May 2010

Sorry it has been over a month since I last wrote to you, but I have been extremely busy both in the office and out in the bush.

As you will see in this film clip (click here to watch the clip), one of our new team members Jon Michael Mooney (JM) and I went to the South East  Forests to meet up

with Prue Acton and others in the fight to save one of the last remaining koala populations in this region.

I attended and spoke at a community meeting where 150 people came to share their frustrations at the logging that is occurring as we speak, and may I say that I felt very proud as an Australian to see so many people who care.

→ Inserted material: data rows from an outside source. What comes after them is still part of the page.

Relaxed structures: InGaPSb

The amount of Te in InGaPSb was varied, by putting it in place of one Sb atom in cells of 32 and 16 atoms. In each cell the atoms and the lattice relaxed.

Te substituting for Sb in InGaPSb (Pmm2), 12.5% Te, relaxed in PBE (VASP):
{"group": "Fmm2", "cell": {"a": 17.19, "b": 17.225, "c": 12.257}, "sites": [["Ga", "8d", 0.1251, 0, 0.3627], ["Ga", "8d", 0.1292, 0, 0.8561], ["Ga", "16e", 0.1255, 0.2498, 0.8619], ["In", "8c", 0, 0.1255, 0.6369], ["In", "8c", 0, 0.1292, 0.1434], ["In", "16e", 0.2499, 0.1253, 0.138], ["P", "16e", 0.1245, 0.1255, 0.7585], ["P", "16e", 0.1257, 0.1244, 0.2603], ["Sb", "4a", 0, 0, 0.4909], ["Sb", "8b", 0.25, 0.25, 0.4911], ["Sb", "8c", 0, 0.2492, 0.9896], ["Sb", "8d", 0.2499, 0, 0.9921], ["Te", "4a", 0, 0, 0.9906]]}

Te substituting for Sb in InGaPSb (Pmm2), 25% Te, relaxed in PBE (VASP):
16
Lattice="0 -8.6066 0 -4.3262 -4.3033 -6.1519 4.3262 4.3033 -6.1519" pbc="T T T"
P 0.02 -4.285 -12.189
P 0.02 -0.018 -12.189
Ga -0.073 -6.455 -10.989
Ga -0.017 -2.152 -10.923
In -2.163 -8.623 -7.532
In -2.163 -4.287 -7.532
In 2.163 -4.224 -7.46
In 2.163 -0.079 -7.46
P -0.02 -8.588 -6.037
P -0.02 -4.322 -6.037
Ga 0.017 -6.455 -4.771
Ga 0.073 -2.152 -4.837
Sb -2.163 -6.455 -3.221
Te -2.163 -2.152 -3.195
Sb 2.163 -2.152 -3.168
Sb 2.163 2.152 -3.196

Being on the road is hard, fascinating, and I learn more and more as I re-visit places that I have been before over my 22 year career. It was wonderful to see JM’s face as I explained some of the complexities of conserving the koala and watching as he was completely shocked at what he was seeing. For instance, when I visited this area nearly twenty years ago, the same problems occurred. The loggers were/are taking beautiful big saw logs which would be used for furniture, building houses and the like, and wood chipping it. Now, of course, there is a shortage of saw logs and the size of the logs being cut down now get smaller and smaller which makes the industry less and less viable. It is all so complex, but as I said in various media interviews, this is the result of complete mismanagement by our Governments over many many years. We also went to a forest that is now a National Park and when you look at that footage (click here to watch the clip) you will see that there are virtually no big trees in it anymore - they have all been logged out. Hardly a sustainable industry. When you look at the pile of woodchips though, it is almost impossible to imagine that we could destroy such beautiful trees - it is such a waste. But as I explained to JM, all of us use paper each day and this is where it comes from. We decided that we are going to use some of this footage to explain to everyone, including me, that wasting a piece of paper means in some way that we have wasted a koala tree. It is so hard to live a sustainable life.

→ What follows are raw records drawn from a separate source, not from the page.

O 1.425 -8.536 11.182
O -1.61 -14.006 11.301
O -0.022 -11.275 11.309
O -3.241 -11.247 11.306
O -4.784 -8.455 11.268
O -1.657 -8.427 11.311
O -3.229 -5.605 11.299
O 0 -5.602 11.286
O -1.612 -2.814 11.281
In 1.618 -10.279 12.347
In -4.868 -10.278 12.378
In 0.015 -7.501 12.355
Ag 3.244 -7.49 12.364

Sc in place of one O atom (Ag9Au9In9O35Sc10, charge +1), loosely relaxed in r2SCAN+rVV10:
72
Lattice="-4.864 -8.4246 0 4.864 -8.4246 0 -1.6213 0.9361 12.3869" pbc="T T T"
In -0.062 -11.23 0.042
O -1.741 -10.021 0.682
O -0.161 -7.589 0.82
O -3.154 -7.559 0.921
O 3.279 -7.546 1.027
O -1.634 -4.687 1.049
O 1.62 -4.543 1.009
O 0.005 -1.858 1.009
O 0.015 -13.193 1.085
O 1.586 -10.277 1.066
In -1.177 -8.752 2.474
Au -3.431 -7.469 3.026
Au 0.062 -13.402 3.11
Au 1.619 -10.281 3.12
Au 3.218 -7.585 3.073
Au -1.632 -4.666 3.073
Au 1.627 -4.452 3.052
Au -0.003 -1.839 3.06
Au 0.445 -6.784 3.199
Au -1.143 -11.146 3.331
O -0.058 -13.202 5.129
O 1.56 -10.302 5.147
O -3.36 -7.515 5.084
O 3.194 -7.53 5.107
O -1.676 -4.695 5.083
O 1.596 -4.64 5.081
O -0.051 -1.855 5.102
O -0.074 -7.554 5.178
O -1.72 -10.301 5.315
Sc 1.563 -12.192 6.103
Sc -1.678 -6.575 6.092
Sc 1.545 -6.58 6.106
Sc -0.063 -3.748 6.099
Sc -0.074 -15.037 6.216
Sc -1.69 -12.174 6.221
Sc -3.329 -9.376 6.202
Sc -0.078 -9.385 6.192
Sc 3.192 -9.374 6.177
O -1.714 -14.083 7.139
O -1.707 -8.389 7.134
O 1.574 -8.426 7.141
O -3.286 -5.642 7.09
O -0.058 -5.611 7.094
O -1.679 -2.849 7.102
O -3.357 -11.283 7.17
O -0.015 -11.297 7.17
O -4.953 -8.454 7.252
Ag -1.622 -8.445 9.149
Ag -3.29 -5.551 9.12
Ag -1.689 -14.07 9.19
Ag -3.276 -11.277 9.215
Ag -0.048 -11.248 9.234
Ag 1.582 -8.44 9.181
Ag -0.028 -5.587 9.172
Ag -1.692 -2.834 9.159
Ag -5.098 -8.486 9.568
O -1.57 -8.464 11.169
O 1.581 -8.448 11.24
O -3.273 -5.511 11.161
O -1.697 -2.828 11.231
O -1.66 -14.017 11.253
O -3.219 -11.271 11.28
O -0.063 -11.211 11.312
O -0.015 -5.595 11.269
Sc -3.18 -7.439 11.858
In -0.038 -1.773 12.096
In -6.427 -7.531 12.174
In -0.011 -13.109 12.313
In 0.004 -7.49 12.309
In 1.586 -10.291 12.358
In -1.627 -4.658 12.355
In 1.598 -4.692 12.381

Then I went back to Gunnedah and met with a group of women, mainly farmers, who are trying to protect not only the koalas on their land, but the land that produces a lot of Australia’s food. I spent a day with them after they asked me to come back to help them gain clarity on their message. Many believe that AKF, with our simple and clear messages of No Tree No Me and the like, have learnt how to make complex messages simple, and I do feel that I was of great use to them in our planning day. I have made some incredible friends out there. Although they offered to pay for my airfare which was $374.00, my Chairman and I agree that this is money well spent. Protecting the food bowl of Australia and having koalas in the trees of our farmers are so important to the future of Australia and our planet. I hope you agree.

I will talk more over the coming months about these incredible conflicts, and at this stage when I am in the bush, I am finding that I want to talk less and listen more. The solutions for the future are so important and I honestly believe the koala and its presence on a landscape enables people to come together, and hopefully good outcomes will result.

I am shocked as always at the lack of accountability and the complete lack of commitment to the environmental laws of Australia, and I can tell you that the AKF’s focus this year will be to make sure that Minister Garrett makes the right decision to protect the koala as “vulnerable” under the EPBC Act. It is imperative. I will write more about this in the coming weeks, but please join the campaigners so your voice can be heard.

I would love to hear from you, and any donations you are able to make to help us achieve our goal would be greatly appreciated. As you know we wanted a new team and I have found them. Our cameraman JM, so I can show you what I see when I go bush. Miranda Fabre who is dedicated to educating people around the world about the plight of the koala, and Belinda James who is in charge of getting our maps on the web on Google Earth. This means that people will be able to send in their sightings of koalas and we can help them protect them.

There is so much to do, but as always I love doing it and I want to welcome the new team and thank the old ones for their incredible commitment to this organisation.